Your home may be your biggest asset, but will you actually use that asset to fund retirement? Despite the growing popularity of equity release and the oft-cited benefits of downsizing, it appears that the majority of homeowners don't see their home as a source of retirement income.
Research by Aegon found that 74% of homeowners would only use their home for retirement income as a last resort, or don't consider their home a source of income at all. Conversely, just 4% see their home as a main source of income in later life, showing that the vast majority are focusing on alternative means to fund their retirement.
Given that over half (53%) of homeowners want to leave their home to their loved ones, it's little wonder that so few want to use it to their own economic advantage. At the same time, many are relying on their own parents for a later life income boost, with 21% hoping to use an inheritance to help fund their retirement.
Steven Cameron, pensions director at Aegon UK, said the research shows that "people view the value in their home and the funding of their retirement very separately", adding it's encouraging that most don't see the equity in their home "as a silver bullet to solve a lack of pension saving… with the right planning and saving behaviours, it can probably be avoided".
However, this in itself highlights the need for effective planning. Those who don't plan ahead and realise that their house is their most valuable asset "may be forced into making some very difficult decisions", added Steven, so if you don't want to be put in that situation, forward planning is key.
Indeed, those who haven't sufficiently planned may be forced to use their home to fund their retirement, as at a push, 69% of respondents said they'd look to downsize in order to release sufficient equity. This was far preferable to renting out a room (3%) or moving in with family (3%), and just 5% said they'd be happy to move into a retirement home. Without suitable planning, these options could become closer to reality.
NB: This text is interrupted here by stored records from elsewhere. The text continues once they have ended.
Calculated properties

* wurtzite ZnO with Mg on 16.7% of the cation sites, (0001) film at +3% biaxial strain, one quasi-random Zn40Mg8O48 cell: r²SCAN (remark: not checked against measurements) electromechanical coupling factor kt² 22.5 %
* gaseous Ir(allyl)(CO)2⁻, doublet, anion of: (allyl)dicarbonyliridium: ωB97X-D3(BJ) distance from the Ir centre to the nearest ligand C atom 1.874 angstrom, longest Ir(center)–C(ligand) distance 2.168 angstrom, angle C-Ir-C 98 deg, smallest C-Ir-allyl angle 130 degrees, largest C-Ir-allyl angle 131 degrees
* gaseous MnOBr2⁻, quintet, anion of: dibromooxomanganese: ωB97X-D3(BJ) ZPE 0.080 eV
* bare Cu(111), full inhibitor layer of acetylacetone (enol) (bound by Hacac → C5H7O2* + ½ H2), 1.48 nm² cell, 2.7 molecules per nm²: rev-vdW-DF2//r²SCAN+rVV10 (remark: r2SCAN+rVV10 missed its lab check on layers' densities and losses) average reaction energy per molecule -0.27 eV, energy change on re-adsorption of the most loosely bound inhibitor molecule -0.21 eV
* Ru(0001) with one hcp-bound O atom per four top-layer Ru atoms (2×2 periodicity), Cl atom (bonded to Si; one of 3 alike) of intact adsorbed SiCl4, 0.99 nm⁻² coverage: r²SCAN on r²SCAN+rVV10 geometries (remark: at best metastable, as a reacted form is lower) ground-state Bader charge of Cl -0.72 e, Bader charge on Cl in the core-hole state, including the charge of the hole -0.05 e, Bader electrons gained by the adsorbate upon core-hole creation (overestimates the charge transfer) 0.49
* zinc-blende Ge0.5Si0.5, bismuth substituting for silicon, modeled as ordered, q = +1 defects at 1E20/cm³, no phonon scattering by electrons or holes: PBEsol (partly with r²SCAN force constants) + T-matrix and Boltzmann transport (remark: the same calculation in r2SCAN missed its lab check on dopants that give free carriers; from a small supercell, whose images affect the defect strongly; the real, disordered material conducts heat much less well) mean phonon relaxation rate due to defect scattering at 0.5 THz 0.092 ns⁻¹, mean phonon relaxation rate due to defect scattering at 1 THz 3.2 ns⁻¹, mean phonon relaxation rate due to defect scattering at 1.5 THz 260 ns⁻¹, mean phonon relaxation rate due to defect scattering at 2 THz 48 ns⁻¹, mean phonon relaxation rate due to defect scattering at 3 THz 44 ns⁻¹, mean phonon relaxation rate due to defect scattering at 4 THz 49 ns⁻¹
* polar orthorhombic HfO2 in Pca2_1, fluorine substituting for oxygen complexed with interstitial hydrogen, charge 0, at a 3-fold site of O, C1 symmetry, local vibrational mode: the 3rd highest of 3: PBEsol at r²SCAN's lattice harmonic vibrational frequency 1035 cm^-1
* GaN, layered hexagonal, buckling suppressed by constraint, Y dopant on 16.7% of cation sites, wz (0001) in-plane lattice, ε_∥ = 0%, 1 SQS, Ga40Y8N48: GGA-PBEsol (remark: not checked against measurements) a lattice parameter 3.287 angstrom, lattice constant c 5.126 angstrom
* gaseous Ru(CO)3(NH3), name: amminetricarbonylruthenium: ωB97M-V//ωB97X-D3(BJ) Ru 4d character of the vertically ionized orbital 77 %, Ru 5s character of the vertically ionized orbital 10 %, C 2p character of the vertically ionized orbital 6 %, O 2p character of the vertically ionized orbital 5 %, root-mean-square orbital radius r_rms of the electron removed by vertical ionization 1.4 angstrom
* O vacancy near the Al2O3/4H-SiC(0001) interface, 4.3 Å into amorphous Al2O3 from interface 2 (C face, (000-1), of 4H-SiC), site bonded to 3 Al: HSE (remark: one site in one model; a metastable level; this method missed its lab check) ε(+1/0) − E_VBM, 4H-SiC 1.47 eV, thermodynamic charge-transition level ε(+1/0) below the conduction-band minimum of 4H-SiC 1.67 eV, Fermi level above the amorphous Al2O3 VBM at which charge states +1 and 0 have equal formation energy 3.52 eV, E_C − E_t (+1/0, a-Al2O3) 1.92 eV
* α-cristobalite SiO2(101) surface with 4.9 single silanol groups per nm², C atom (in C4H13N2OZr; bonded to 3 H and N; C-N 1.45 Å) of the adsorbed product of the step O-Zr(NMe2)3* + H2O → O-Zr(NMe2)2(OH)* + HNMe2 (earlier: Zr(NMe2)4 binds at O-H and loses NMe2 as HNMe2), 0.61 nm⁻² coverage: r²SCAN on r²SCAN+rVV10 geometries (remark: the product may have lower forms) ground-state Bader charge of C 0.35 e, Bader charge on C in the core-hole state, including the charge of the hole -0.74 e, Bader electrons gained by the adsorbate upon core-hole creation (overestimates the charge transfer) 0.12
* the reaction Al(N(CH3)2)(acac)* → Al(acac)* + N(CH3)2* on Al/Co-terminated CoAl(110), acac: acetylacetonate: RPBE//rev-vdW-DF2 (remark: this method puts whole depositions too far uphill) reaction energy with each species adsorbed separately 0.37 eV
Computed values

Q: What does GGA-PBEsol give for 4H-GeC (+1% (0001) biaxial strain)?
A: The hole mass (harmonic mean over directions) is 0.399 m_e, the energy relative to the unstrained cell is 3.310 meV/atom and the mean in-plane stress, positive in tension is 4.633 GPa.

Task: estimate the PBE+D3(BJ) result for ordered AlTe<sub>0.25</sub>Se<sub>0.5</sub>S<sub>0.25</sub> [P3m1, trigonal].
Answer: hole mass (harmonic mean over directions) 0.310 m_e, shear modulus (Hill average) 18.22 GPa, Young's modulus (Hill average) 45.54 GPa, elastic constant C11 90.17 GPa and elastic constant C12 23.66 GPa

Task: estimate the PBE+D3(BJ) result for ordered W<sub>0.25</sub>Mo<sub>0.75</sub>S<sub>1.75</sub>Se<sub>0.25</sub> [P3m1, trigonal].
Answer: hole mass (harmonic mean over directions) 0.938 m_e

Task: estimate the r²SCAN result for MgGeO3 [Cm].
Answer: hole mass (harmonic mean over directions) 4.149 m_e

Task: estimate the GGA-PBE result for the tin nitride Sn<sub>3</sub>N<sub>4</sub> [I-43d, cubic] (remark: doubtful).
Answer: hole mass (harmonic mean over directions) 2.441 m_e

Task: estimate the mBJ result for the potassium scandium silver oxide KScAg<sub>4</sub>O<sub>4</sub> [I-4m2, tetragonal] (at p = 10 GPa).
Answer: hole mass (harmonic mean over directions) 1.762 m_e

Q: What does GGA-PBEsol give for the calcium indium tantalum oxide Ca<sub>2</sub>InTaO<sub>6</sub> [I4/m, tetragonal] (remark: doubtful)?
A: The hole mass (harmonic mean over directions) is 4.427 m_e.

Task: estimate the rVV10 result for Al2 As1 B2 N3 [Pmm2, orthorhombic] (at p = 8 GPa) (remark: doubtful: the gap is so narrow that the bands may be inverted).
Answer: hole mass (harmonic mean over directions) 0.208 m_e

Q: What does GGA-PBEsol give for the lithium niobium oxide LiNbO<sub>3</sub> [C2/m, monoclinic] (uniaxial strain ∥ [100]: +1.6%) (remark: doubtful)?
A: The hole mass (harmonic mean over directions) is 1.491 m_e.

Task: estimate the GGA-PBE result for CaCdPF [P4/nmm] (remark: doubtful).
Answer: hole mass (harmonic mean over directions) 0.412 m_e

Q: What does GGA-PBE give for ilmenite MgTiO<sub>3</sub> (ε = -3% along [11-20], all other strain components zero) (remark: doubtful)?
A: The hole mass (harmonic mean over directions) is 1.732 m_e.

Q: What does r²SCAN give for MgZn3O4 [P3m1] (-1% biaxial strain in the (0001) plane)?
A: The hole mass (harmonic mean over directions) is 0.784 m_e, the energy relative to the unstrained cell is 1.740 meV/atom and the mean in-plane stress, positive in tension is -2.274 GPa.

formula & space group & method & average distance from the O site to its 4 nearest neighbors [Å] \\
\hline
Mg2Cd2Zn2SO5 & C2, No. 5 & r²SCAN & 2.085 \\
LiHg2TlSe2O2 & C2, No. 5 & r²SCAN & 2.184 \\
r²SCAN+rVV10 predicts that Ba2LaYSe4 (P2/m, no. 10) has a Vzz(La) of 2.92 ×10²¹ V/m², a La-site field-gradient asymmetry parameter of 0.42, a La quadrupolar coupling magnitude of 14.6 MHz, a highest ν_NQR(La) of 3.06 MHz, a Vzz(Y) of 0.91 ×10²¹ V/m² and an Y-site field-gradient asymmetry parameter of 0.47.
r²SCAN predicts that Y2Pd2Si (C2/c, no. 15) has a Vzz(Y) of -4.41 ×10²¹ V/m², an Y-site field-gradient asymmetry parameter of 0.59, a Vzz(Pd) of 16.4 ×10²¹ V/m², a Pd-site field-gradient asymmetry parameter of 0.29, a Pd quadrupolar coupling magnitude of 262 MHz and a highest ν_NQR(Pd) of 77.3 MHz.
r²SCAN gives YTa2Fe9 (R-3m, no. 166) a Vzz(Y) of 3.99 ×10²¹ V/m², an Y-site field-gradient asymmetry parameter of 0.00, a Vzz(Ta) of 4.58 ×10²¹ V/m², a Ta-site field-gradient asymmetry parameter of 0.00, a Ta quadrupolar coupling magnitude of 351 MHz and a highest ν_NQR(Ta) of 75.2 MHz.
r²SCAN gives Y2CoRhB2N2 (P-4m2, no. 115) a Vzz(Rh) of 11.8 ×10²¹ V/m², a Rh-site field-gradient asymmetry parameter of 0.00, a Vzz(B) of -0.90 ×10²¹ V/m², a B-site field-gradient asymmetry parameter of 0.15, a B quadrupolar coupling magnitude of 0.884 MHz and a highest ν_NQR(B) of 0.444 MHz.
r²SCAN predicts that Ba3TeO6 (P21/c, no. 14) has a Vzz(Te) of -0.81 ×10²¹ V/m² and a Te-site field-gradient asymmetry parameter of 0.90.
r²SCAN+U+rVV10 predicts that Rb3LiMn2Br8 (P-3m1, no. 164) has a Vzz(Li) of -0.011 ×10²¹ V/m², a Li-site field-gradient asymmetry parameter of 0.01, a Li quadrupolar coupling magnitude of 0.011 MHz, a highest ν_NQR(Li) of 0.005 MHz, a Vzz(Mn) of -3.32 ×10²¹ V/m² and a Mn-site field-gradient asymmetry parameter of 0.00.
r²SCAN gives Cs4Mg2PbSn (Amm2, no. 38) a Vzz(Mg) of -3.87 ×10²¹ V/m², a Mg-site field-gradient asymmetry parameter of 0.16, a Mg quadrupolar coupling magnitude of 18.6 MHz, a highest ν_NQR(Mg) of 5.55 MHz, a Vzz(Pb) of 10.8 ×10²¹ V/m² and a Pb-site field-gradient asymmetry parameter of 0.44.
r²SCAN predicts that Ti2Nb6Pt (C2/m, no. 12) has a Vzz(Ti) of 2.06 ×10²¹ V/m², a Ti-site field-gradient asymmetry parameter of 0.34, a Ti quadrupolar coupling magnitude of 12.3 MHz and a highest ν_NQR(Ti) of 2.61 MHz.
r²SCAN predicts that Ta2NiPd6 (P42/mnm) has a Vzz(Ta) of 2.48 ×10²¹ V/m², a Ta-site field-gradient asymmetry parameter of 0.23, a Ta quadrupolar coupling magnitude of 190 MHz, a highest ν_NQR(Ta) of 40.6 MHz, a Vzz(Ni) of -6.03 ×10²¹ V/m² and a Ni-site field-gradient asymmetry parameter of 0.23.
r²SCAN predicts that K3ErSi3O8(OH)2 (Pnma, no. 62) has a Vzz(H) of 2.63 ×10²¹ V/m², a H-site field-gradient asymmetry parameter of 0.07, a H quadrupolar coupling magnitude of 0.182 MHz and a highest ν_NQR(H) of 0.139 MHz.
r²SCAN predicts that Hf2Cu3 (I4/mmm) has a Vzz(Hf) of 4.47 ×10²¹ V/m², a Hf-site field-gradient asymmetry parameter of 0.00, a Hf quadrupolar coupling magnitude of 364 MHz and a highest ν_NQR(Hf) of 78.1 MHz.
r²SCAN+rVV10 predicts that C14H15NO3 (P21, no. 4) has a Vzz(N) of -9.57 ×10²¹ V/m², a N-site field-gradient asymmetry parameter of 0.13, a N quadrupolar coupling magnitude of 4.73 MHz and a highest ν_NQR(N) of 3.70 MHz.
r²SCAN predicts that HfTaZn4 (F-43m, no. 216) has a Vzz(Hf) of -4.34 ×10²¹ V/m², a Hf-site field-gradient asymmetry parameter of 0.00, a Hf quadrupolar coupling magnitude of 354 MHz, a highest ν_NQR(Hf) of 75.8 MHz, a Vzz(Ta) of -5.38 ×10²¹ V/m² and a Ta-site field-gradient asymmetry parameter of 0.00.
r²SCAN+U predicts that Ba3MgU2O9 (P-3m1, no. 164) has a Vzz(Mg) of 0.016 ×10²¹ V/m², a Mg-site field-gradient asymmetry parameter of 0.00, a Mg quadrupolar coupling magnitude of 0.078 MHz and a highest ν_NQR(Mg) of 0.024 MHz.
r²SCAN predicts that La3V2N6 (I4/mmm, no. 139) has a Vzz(V) of 5.10 ×10²¹ V/m², a V-site field-gradient asymmetry parameter of 0.00, a V quadrupolar coupling magnitude of 6.42 MHz and a highest ν_NQR(V) of 1.37 MHz.
r²SCAN+rVV10 predicts that Ba3SbAs (P21/c, no. 14) has a Vzz(Sb) of -3.44 ×10²¹ V/m², a Sb-site field-gradient asymmetry parameter of 0.64, a Sb quadrupolar coupling magnitude of 45.1 MHz, a highest ν_NQR(Sb) of 12.7 MHz, a Vzz(As) of 4.91 ×10²¹ V/m² and an As-site field-gradient asymmetry parameter of 0.69.
r²SCAN gives TlMnCrSe3 (P21/m, no. 11) a Vzz(Cr) of -0.61 ×10²¹ V/m², a Cr-site field-gradient asymmetry parameter of 0.56, a Cr quadrupolar coupling magnitude of 2.22 MHz and a highest ν_NQR(Cr) of 1.16 MHz.
r²SCAN+rVV10 gives Ag2Pb3Br8 (C2/m) a Vzz(Ag) of 10.2 ×10²¹ V/m² and an Ag-site field-gradient asymmetry parameter of 0.05.
r²SCAN predicts that CuReO3F2 (P21/m, no. 11) has a Vzz(Cu) of -4.42 ×10²¹ V/m², a Cu-site field-gradient asymmetry parameter of 0.18, a Cu quadrupolar coupling magnitude of 23.5 MHz, a highest ν_NQR(Cu) of 11.8 MHz, a Vzz(Re) of 14.5 ×10²¹ V/m² and a Re-site field-gradient asymmetry parameter of 0.59.
r²SCAN gives BaSr2TeO6 (P21/c, no. 14) a Vzz(Ba) of -13.8 ×10²¹ V/m², a Ba-site field-gradient asymmetry parameter of 0.35, a Ba quadrupolar coupling magnitude of 78.5 MHz, a highest ν_NQR(Ba) of 40.0 MHz, a Vzz(Sr) of -6.42 ×10²¹ V/m² and a Sr-site field-gradient asymmetry parameter of 0.89.
r²SCAN gives Nb4CS5 (C2/m, no. 12) a Vzz(C) of -0.85 ×10²¹ V/m² and a C-site field-gradient asymmetry parameter of 0.75.
r²SCAN gives La6Ir3Sb (P21/m) a Vzz(Sb) of 5.33 ×10²¹ V/m², a Sb-site field-gradient asymmetry parameter of 0.50, a Sb quadrupolar coupling magnitude of 69.9 MHz and a highest ν_NQR(Sb) of 20.1 MHz.
r²SCAN+rVV10 predicts that CaSb2O4 (C2/m, no. 12) has a Vzz(Ca) of 3.23 ×10²¹ V/m², a Ca-site field-gradient asymmetry parameter of 0.50, a Ca quadrupolar coupling magnitude of 3.18 MHz and a highest ν_NQR(Ca) of 0.664 MHz.
r²SCAN predicts that Sr2Rh2Cu (Immm, no. 71) has a Vzz(Cu) of -4.06 ×10²¹ V/m², a Cu-site field-gradient asymmetry parameter of 0.96, a Cu quadrupolar coupling magnitude of 21.6 MHz and a highest ν_NQR(Cu) of 12.3 MHz.
r²SCAN gives YZrCu (P4/nmm, no. 129) a Vzz(Cu) of 4.70 ×10²¹ V/m², a Cu-site field-gradient asymmetry parameter of 0.00, a Cu quadrupolar coupling magnitude of 25.0 MHz and a highest ν_NQR(Cu) of 12.5 MHz.
r²SCAN+rVV10 gives GeTe3 (Pmm2, no. 25) a Vzz(Ge) of 2.47 ×10²¹ V/m², a Ge-site field-gradient asymmetry parameter of 0.74, a Ge quadrupolar coupling magnitude of 11.7 MHz and a highest ν_NQR(Ge) of 1.86 MHz.
r²SCAN predicts that YIrSn (Pnma, no. 62) has a Vzz(Y) of 3.16 ×10²¹ V/m², an Y-site field-gradient asymmetry parameter of 0.18, a Vzz(Sn) of 13.9 ×10²¹ V/m² and a Sn-site field-gradient asymmetry parameter of 0.34.
r²SCAN predicts that Mg8Rh2Ga (C2/m, no. 12) has a Vzz(Rh) of 1.67 ×10²¹ V/m², a Rh-site field-gradient asymmetry parameter of 0.20, a Vzz(Ga) of 6.70 ×10²¹ V/m², a Ga-site field-gradient asymmetry parameter of 0.64, a Ga quadrupolar coupling magnitude of 27.7 MHz and a highest ν_NQR(Ga) of 14.8 MHz.
r²SCAN gives La2Ag3ZnAl4 (P-4m2, no. 115) a Vzz(La) of 6.22 ×10²¹ V/m², a La-site field-gradient asymmetry parameter of 0.27, a La quadrupolar coupling magnitude of 31.0 MHz, a highest ν_NQR(La) of 6.60 MHz, a Vzz(Zn) of -3.46 ×10²¹ V/m² and a Zn-site field-gradient asymmetry parameter of 0.00.
r²SCAN+rVV10 gives La4SiSbN (Cmcm) a Vzz(Si) of -1.50 ×10²¹ V/m², a Si-site field-gradient asymmetry parameter of 0.62, a Vzz(Sb) of 5.15 ×10²¹ V/m², a Sb-site field-gradient asymmetry parameter of 0.48, a Sb quadrupolar coupling magnitude of 67.6 MHz and a highest ν_NQR(Sb) of 19.5 MHz.
r²SCAN gives Ca3CdS4 (P4/mmm) a Vzz(Cd) of -2.56 ×10²¹ V/m² and a Cd-site field-gradient asymmetry parameter of 0.00.
r²SCAN predicts that V5Mo (C2/m, no. 12) has a Vzz(Mo) of -4.13 ×10²¹ V/m², a Mo-site field-gradient asymmetry parameter of 0.11, a Mo quadrupolar coupling magnitude of 2.20 MHz and a highest ν_NQR(Mo) of 0.657 MHz.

It's also important to point out that relying on the bank of Mum and Dad in the form of an inheritance isn't ideal, either. This could be a "risky strategy", said Steven, as inheritances are increasingly being eaten up to fund long-term care, so having your own plans in place to secure a retirement income is vital.
This means you'll need to build your own pension, be it through a workplace scheme, a private pension or even a long-term savings vehicle such as an ISA – or ideally, a combination of the above. That way you'll hopefully be able to secure a retirement income that can help you enjoy your post-work years, and there'll be no need to rely on your property for income – unless of course you want to.